In light of the importance of clouds and upper troposphere water vapor in the climate system, this thesis investigates the large scale conditions in the pre-convective environment of mesoscale convective systems, CAPE variabilities in the current climate and in the climate change as well as the variability of upper troposphere water vapor. By combining satellite remote sensing data and radiosonde data observed during TOGA COARE period in the tropical western Pacific, we find that tropical storms with large size and thick anvil clouds tend to develop in the pre-convective environment characterized by moderate to strong uprising motion in the middle troposphere, strong moisture convergence in the boundary layer, wet middle troposphere air, high CAPE and moderate shear of horizontal wind. GCM simulations suggest that CAPE variation in time and space in the current climate is mainly controlled by regional changes in boundary layer temperature and moisture while CAPE variation in the climate change is mainly constrained by moist adiabatic lapse rate change. Therefore, climate change in CAPE in response to a 2 K increase in surface temperature is only about 200 J/kg which is probably too small to enhance lightning activities so that the signal can be detected.

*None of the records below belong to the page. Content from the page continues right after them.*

Simulation summary

formula	space group	system	method	remark	result	lab value
Ga$_{2}$SeS	-	nanosheet, +2% biaxial strain in its plane	DFT (PBE)	-	strain-induced change in total energy 5.730 meV/atom; avg. in-plane σ$_{2D}$ (tension > 0) 1.641 N/m	-
ZnSiCl$_{6}$	-	nanosheet	DFT (PBEsol)	-	electron effective mass 2.47 m₀	-
In$_{6}$P$_{2}$As$_{3}$Sb	Cm	-	PET-OMAD-S (machine-learned potential)	-	isotropic shear modulus μ (Hill approximation) 24.85 GPa; isotropic Young's modulus in the Voigt–Reuss–Hill (VRH) scheme 64.63 GPa; Poisson's ratio ν$_{H}$ in the Hill approximation 0.300; H$_{V}$ (empirical estimate) 3.753 GPa; isotropic aggregate V$_{P}$ 4.021 km s⁻¹; transverse acoustic velocity v$_{T}$ in polycrystalline form 2.148 km s⁻¹	-
YCuOS	Pmm2	at 15 GPa	DFT (PBEsol)	-	lattice parameter a 3.677 Å; unit-cell parameter b 4.177 Å; c-axis length 3.830 Å; theoretical density 5.661 g/cm3; average nearest-neighbor distance 2.096 Å; longest Cu bond length in the first coordination shell 2.258 Å	-
PbCuO$_{2}$	P4/mmm	-	DFT (PBEsol)	-	theoretical density 9.338 g/cm3; average nearest-neighbor distance 2.125 Å; lattice parameter a 3.913 Å; c-axis length 3.517 Å; avg. NN distance at the Pb site (8 neighbors) 2.630 Å	-
Ti$_{3}$Co$_{3}$Ge$_{2}$Si	P$\bar{6}$	+1% biaxial strain in the (0001) plane	DFT (PBEsol)	-	average DOS within approximately ±0.2 eV of the Fermi level 0.843 states/eV per atom; strain-induced change in total energy 2.223 meV/atom; mean in-plane stress (negative in compression) 2.656 GPa	-
Ni$_{4}$TiPbO$_{8}$	F$\bar{4}$3m	on the lattice of Ni4TiGeO8	DFT (PBEsol)	without LO-TO splitting	highest optical phonon frequency at Γ 706 cm-1	-
Sr$_{4}$AlVO$_{8}$	C2/m	-	vdW-DF-cx	-	calculated band gap E$_{g}$ 1.13 eV	-
Ta$_{5}$NbN$_{6}$	Cm	-0.5% biaxial strain in the (010) plane	DFT (PBE)	-	cell volume per atom 11.5 Å^3/atom	-
KCrSe2	R-3m	+1.5% biaxial strain in the (0001) plane, other dimensions held	DFT (PBE)	-	average nearest-neighbor distance 2.783 Å; d$_{min}$(Se–first shell) 2.611 Å; longest Se bond length in the first coordination shell 2.611 Å	-
Sc$_{2}$GaN$_{3}$	P$\bar{3}$m1	+1.2% biaxial strain in the (0001) plane	DFT (r2SCAN)	-	perpendicular strain ε$_{⊥}$ along the (0001) normal -0.518 %	-
Mg$_{2}$ZnO$_{3}$	P$\bar{3}$m1	-	HSE06@PBE	-	calculated band gap E$_{g}$ 4.68 eV	-
GaAl$_{5}$P$_{3}$As$_{3}$	P3m1	-1% biaxial strain in the (0001) plane	r2SCAN+rVV10	-	calculated band gap E$_{g}$ 1.54 eV	-
CoMo$_{3}$	Immm	on the lattice of WMo3	DFT (PBEsol)	-	average DOS within approximately ±0.2 eV of the Fermi level 1.067 states/eV per atom; average Fermi velocity 3.573 10⁵ m/s; spin polarization ratio near the Fermi energy -9.71 %; maximum local spin moment 1.409 μ_B; direction-averaged Drude plasma frequency 5.367 eV; directionally averaged resistivity–mean free path product 7.316 10⁻¹⁶ Ω m²	-
Sn$_{3}$GeS$_{8}$	-	nanosheet	DFT (PBE)	-	direction-averaged hole mass m$_{h}$ (harmonic mean) 0.439 m₀	-
ZnCr2O2Se2	Cm	no spin	DFT (r2SCAN)	-	calculated band gap E$_{g}$ 0.00 eV	-
Ag3Fe2CoO6	C2/m	-	DFT (r2SCAN)	-	magnetic moment 0.00 μB/atom	-
B4N3P	Pmm2	+2.4% uniaxial strain along [010]	DFT (PBEsol)	-	average DOS within approximately ±0.2 eV of the Fermi level 0.014 states/eV per atom; strain-induced change in total energy 7.650 meV/atom; applied uniaxial stress (σ > 0 for tension) 14.06 GPa	-
HfNb$_{2}$Mo$_{3}$N$_{6}$	P3m1	-3% uniaxial strain along [1-100]	DFT (r2SCAN)	-	lattice parameter a 2.854 Å; c-axis length 17.34 Å; theoretical density 9.790 g/cm3; average nearest-neighbor distance 2.186 Å; d$_{min}$(Mo–first shell) 2.164 Å; longest Mo bond length in the first coordination shell 2.193 Å	-
GaAl$_{3}$As$_{3}$Sb	R3m	-	PET-MAD-S 1.6+D3(BJ) (machine-learned potential)	without LO-TO splitting	highest optical phonon frequency at Γ 382 cm-1	-
In$_{4}$Se$_{3}$S	P3m1	+0.5% uniaxial strain along [1-100]	PBE+D3(BJ)	-	cell volume per atom 28.3 Å^3/atom	-
KLaSn$_{2}$O$_{6}$	P4/mmm	at 2.5 GPa	DFT (r2SCAN)	-	lattice parameter a 4.034 Å; c-axis length 8.131 Å; theoretical density 6.416 g/cm3; average nearest-neighbor distance 2.175 Å; d$_{min}$(K–first shell) 2.853 Å; longest K bond length in the first coordination shell 3.045 Å	-
Ge$_{5}$SiC$_{2}$	R3m	-2% biaxial strain in the (0001) plane	DFT (PBE)	-	cell volume per atom 17.0 Å^3/atom	-
MgHgZnTe3	P3m1	-4.5% biaxial strain in the (0001) plane, other dimensions held	DFT (PBE)	-	average nearest-neighbor distance 2.689 Å; d$_{min}$(Mg–first shell) 2.717 Å; longest Mg bond length in the first coordination shell 2.742 Å	-
potassium niobate	Amm2	started as Pm	MACE-MPA-0+D3(BJ) (machine-learned potential)	-	enthalpy of formation -2.66 eV atom⁻¹	formation enthalpy = -1336 kJ/mol, or -2.769 eV/atom (orthorhombic perovskite, powder, 298 K, oxide melt solution calorimetry with thermochemical cycle)
SnGe2C	P-6m2	-	PET-OMAD-S (machine-learned potential)	-	isotropic shear modulus μ (Hill approximation) 53.52 GPa; isotropic Young's modulus in the Voigt–Reuss–Hill (VRH) scheme 133.4 GPa; elastic stiffness coefficient c$_{11}$ 158.7 GPa; elastic stiffness coefficient c$_{12}$ 59.24 GPa; elastic stiffness coefficient c$_{13}$ 36.41 GPa; elastic stiffness coefficient c$_{33}$ 210.3 GPa	-
InSbS4	Cmmm	-	MACE-MPA-0 (machine-learned potential)	-	cell volume per atom 24.2 Å^3/atom	-
TiSi$_{2}$O$_{6}$	C2	-	DFT (r2SCAN)	doubtful	electron effective mass 6.56 m₀	-
PbSnO$_{2}$	P4mm	+1.5% uniaxial strain along [110], other dimensions held	rev-vdW-DF2	-	strain-induced change in total energy 1.634 meV/atom; applied uniaxial stress (σ > 0 for tension) 2.116 GPa	-
Ti$_{2}$SiGe	Pmmm	+1.6% uniaxial strain along [100]	DFT (r2SCAN)	-	average DOS within approximately ±0.2 eV of the Fermi level 0.513 states/eV per atom	-
anatase titanium dioxide	-	+1% biaxial strain in the (001) plane	Buckingham (force field)	without LO-TO splitting	highest optical phonon frequency at Γ 785 cm-1	unstrained TiO2 (anatase, I41/amd): highest zone-centre phonon = 639 cm⁻¹ (powder, Raman)
manganese	Fm$\bar{3}$m	started as fcc	DFT (PBEsol)	-	calculated band gap E$_{g}$ 0.00 eV	Mn (phase not stated): band gap = 0 eV (a metal, no gap)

Analysis of Raman Lidar moisture budget indicates that the moisture changes in the lower and upper troposphere are mainly in response to local cloud formation and convection and the middle troposphere moisture change is largely controlled by horizontal advection. The EOF analysis shows that the first three leading EOF modes can explain more 72% of the total variability. The absence of an obvious diurnal cycle in moisture sink suggests that a continuously operating lidar will be capable of documenting the true moisture budget.